With Lachenmann, conventions of narrative and mood give way, for this listener, to energizing abstractions. His work is about itself and nothing else, and perhaps even nothing. Lachenmann nicely bridges Western art music’s loftier aspects with thumb-in-your-eye noise. In terms of a culture’s evolution in the hands of a powerfully gifted composer, Lachenmann’s on to something few of his contemporaries and forbears have attempted or perhaps find desirable. Think of engagement and detachment in equal measure within a single work. The man is saying in effect, “I do what I do, and you, dear listener, are on your own.” I like that attitude, particularly in a period when conservatory-trained hacks crank out their sounding sausages in hope of attracting an audience well along their way to nursing homes and hospices.

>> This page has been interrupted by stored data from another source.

Estimated by a model fitted to DFT

crystal & symmetry & system & method & remark & result \\
\hline
rutile (TiO2) & - & F interstitial with one Co atom in an interstitial position as its nearest neighbour & ML-predicted HSE06 & shallow levels aren't counted & energy of the +4/+3 transition above the valence band top 0.35 eV \\
α-quartz SiO2 & P3221 & B on Si's site next to interstitial Be & ML-predicted HSE06 & shallow levels aren't counted & position of the +1/-1 level above the VBM 6.47 eV \\
C-type Y2O3 & - & first-neighbour pair formed by Cl at a site normally held by O and the Al_Y substitutional defect & ML-estimated HSE06 & shallow levels aren't counted & -1/-2 ionization level above the VBM 5.5 eV \\
2H-WSe2 & - & In substituting for W next to Sn replacing a W atom & ML-estimated HSE06 & shallow levels aren't counted & location of ε(-1/-2) above the valence band edge 0.57 eV \\
monoclinic HfO2 & - & Lu_Hf-Mn_Hf pair & ML-estimated HSE06 & shallow levels aren't counted & ε(0/-1) referenced to the valence band edge 1.34 eV \\
hexagonal GeO2 & - & H_i defect immediately neighbouring the Na interstitial & ML-predicted HSE06 & shallow levels aren't counted & +2/0 ionization level above the VBM 3.62 eV \\
baddeleyite (ZrO$_2$) & - & complex of a Ge-on-Zr substitution and a vanadium interstitial defect & ML-estimated HSE06 & shallow levels aren't counted & (2−/−) defect level above the top of the valence band 4.62 eV \\
theta-Al2O3 & C2/m & nearest-neighbor pair of an extra, interstitial H atom and B substituting for Al & ML-predicted HSE06 & shallow levels aren't counted & ε(+1/-1) − E_V 4.49 eV \\
zinc-blende AlAs & F-43m & P_As-Be_i complex & surrogate HSE06 & shallow levels aren't counted & transition level above valence band (+2/0) 1.04 eV \\
4H-SiC & - & nearest-neighbor pair of substitutional O on the Si sublattice and Br substituting for Si & ML-HSE06 & shallow levels aren't counted & +3/+2 level, VBM-referenced 1 eV \\
diamond & - & 1NN complex of Sn substituting for C with an extra Na atom between lattice sites & ML-HSE06 & shallow levels aren't counted & transition level above valence band (+1/-1) 5.09 eV \\
HfZrO4 & Pc & nearest-neighbor pair of O in place of one Zr atom and Mg at a Hf site, an ordered alloy & estimated HSE06 & shallow levels aren't counted & transition level above valence band (-3/-4) 3.51 eV \\
rutile SnO2 & - & Se_O-Si_O complex & estimated HSE06 & shallow levels aren't counted & +4/+2 level, VBM-referenced 1.46 eV \\
c-In2O3 & - & calcium replacing an indium atom paired with a V_In vacancy & ML-predicted HSE06 & shallow levels aren't counted & ε(+2/+1) referenced to the valence band edge 0.38 eV \\
cubic ZnSe & - & Y in place of one Zn atom paired with a Li interstitial & estimated HSE06 & shallow levels aren't counted & +2/+1 ionization level above the VBM 2.41 eV \\
zircon-type HfSiO4 & - & nearest-neighbour configuration of C occupying one O site and one Zn atom in place of a host Si atom & ML-predicted HSE06 & shallow levels aren't counted & location of ε(-2/-4) above the valence band edge 4.81 eV \\
silicon & - & As_Si-Cl_Si pair & estimated HSE06 & shallow levels aren't counted & thermodynamic +1/0 level above the valence band 0.77 eV \\
2H-MoS2 & P63/mmc & C substituting for S paired with Si on the S site & ML-predicted HSE06 & shallow levels aren't counted & position of the 0/-1 level above the VBM 0.87 eV \\
ceria (CeO2) & Fm-3m & Lu_Ce-N_O pair & ML-HSE06 & shallow levels aren't counted & transition level above valence band (+4/+3) 1.31 eV \\
wurtzite AlN & P63mc & Hf on Al's site next to P on N's site & ML-HSE06 & shallow levels aren't counted & energy of the +4/+3 transition above the valence band top 0.01 eV \\
wurtzite ZnO & P63mc & Ti on the Zn site paired with a Ni atom at an interstitial site & ML-HSE06 & shallow levels aren't counted & thermodynamic charge transition level (+4/+3) from the valence band 0.2 eV \\
β-Ga2O3 & - & complex of Cu on the Ga site and Nb on the Ga site & ML-HSE06 & shallow levels aren't counted & +2/+1 charge-state transition energy above the VBM 0.95 eV \\
GaSb-I & - & Li substituting for Ga immediately neighbouring a vacancy on the Ga sublattice & estimated HSE06 & shallow levels aren't counted & -1/-2 ionization level above the VBM 0.16 eV \\
rock-salt MgO & - & S at an O site beside N in place of one O atom & ML-predicted HSE06 & shallow levels aren't counted & +2/+1 charge-state transition energy above the VBM 0.96 eV \\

Estimates for ideal, clean interfaces

{"formula": "TaO₂(110) deposited on Nb₅Te₄(110)", "xc": "estimated r²SCAN+rVV10", "ideal work of separation [J/m^2]": 0.7}
{"formula": "Pm-3m TbZn(111) on P42/nmc HgI2(001)", "xc": "estimated r²SCAN+rVV10", "remark": "this method failed a lab check: work of separation", "ideal work of separation [J/m^2]": 2.6}
{"formula": "ThOS(001) deposited on SnO(001)", "xc": "estimated r²SCAN+rVV10", "ideal work of separation [J/m^2]": 0.7}
{"formula": "film of Hf(0001) on V-terminated V₃Si(111)", "xc": "estimated r²SCAN+rVV10", "remark": "this method has passed no lab check, and failed one on pairs that react", "ideal work of separation [J/m^2]": 4.1}
{"formula": "Cmcm HfSi2(001) on R-3c Fe2O3(01-12)", "xc": "estimated r²SCAN+rVV10", "remark": "this method failed a lab check: work of separation", "ideal work of separation [J/m^2]": 2.1}
{"formula": "As(0001) deposited on hexagonal ZnS(0001)A", "xc": "estimated r²SCAN+rVV10", "remark": "this method failed a lab check: work of separation", "ideal work of separation [J/m^2]": 0.3}
{"formula": "Ta₂Se(001) deposited on LuIr₂(100)", "xc": "estimated r²SCAN+rVV10", "ideal work of separation [J/m^2]": 1.6}
{"formula": "Hf(101̄1) deposited on Li₂PdO₂(001)", "xc": "estimated r²SCAN+rVV10", "remark": "this method failed a lab check: work of separation", "ideal work of separation [J/m^2]": 4}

Surrogate-model predictions

TiSi2(001) (Fddd) on top of Xe(110) / ML-r2SCAN+rVV10 (remark: this method failed a lab check: work of separation) / work of separation: 0.25 J/m²
Nb3B4(001) on top of Rb2P3(111) / ML-r2SCAN+rVV10 (remark: this method failed a lab check: work of separation) / work of separation: 1.65 J/m²
Fm-3m Co2MnGa(110) on Im-3m Nb(100) / ML-r2SCAN+rVV10 / work of separation: 4.2 J/m²
1T'-MoTe2(001) on top of Ho(10-10) / ML-r2SCAN+rVV10 / work of separation: 1.67 J/m²
Pm(0001) on top of NdGa2(10-11) / ML-r2SCAN+rVV10 / work of separation: 2.35 J/m²
Pd(111)/N-terminated ε-Fe2N-structured Ta2N(−12−11) interface / ML-r2SCAN+rVV10 (remark: this method has passed no lab check, and failed one on pairs that react) / work of separation: 3.92 J/m²
NbRh3(110) on top of Co2B(101) / ML-r2SCAN+rVV10 / work of separation: 4.76 J/m²
BaBiO3(10-1) on top of Mg2Si(110) / ML-r2SCAN+rVV10 / work of separation: 3.03 J/m²
Ca(110) on top of KErTe2(10-14) / ML-r2SCAN+rVV10 (remark: this method failed a lab check: work of separation) / work of separation: 0.94 J/m²
Y2C3(110) on top of AcH2(111) / ML-r2SCAN+rVV10 / work of separation: 1.45 J/m²
YRh2(100) on top of LuRh2(100) / ML-r2SCAN+rVV10 / work of separation: 4.69 J/m²
Pt(110) on top of NiB(010) / ML-r2SCAN+rVV10 / work of separation: 4.32 J/m²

Estimated by a model fitted to DFT

## monoclinic HfO2, nearest-neighbor pair of interstitial copper and silicon at an oxygen site
surrogate HSE06 results
energy lowering upon pairing, Si_O(+6) + Cu_i(+1) → Si_O–Cu_i(+7): -0.38 eV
Machine-learning estimates, not calculations

ML-estimated DFT-HSE06 predicts that O-site C next to Hf-site Ag (CO–AgHf) in ferroelectric orthorhombic HfO<sub>2</sub> (remark: shallow levels aren't counted) has a transition level above valence band (-3/-5) of 3.98 eV.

Estimated by a model fitted to DFT

ferroelectric orthorhombic HfO2, Ni on Hf's site next to interstitial Ni
functional: surrogate HSE06
remark: shallow levels aren't counted
-1/-2 thermodynamic level (from VBM): 3.66 eV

Think as well of a curiously fascinating aural assemblage that persists in dismantling as you try to grasp its free-floating shards. This gives a crude idea of how a favorite Lachenmann piece comports itself. I recommend for your pleasure or engaged befuddlement NUN, for flute, trombone, vocalists, and orchestra [Kairos CD 0012142KAI, released in 2001]. The recording, by West German Radio, is sublimely detailed, a necessity for works of this kind. I cannot predict your response but am reasonably certain you won’t be bored. An earlier work, Notturno (Musik für Julia), for small orchestra and cello, and also a daisy, rounds out the program.
Be well and have a care for your ears.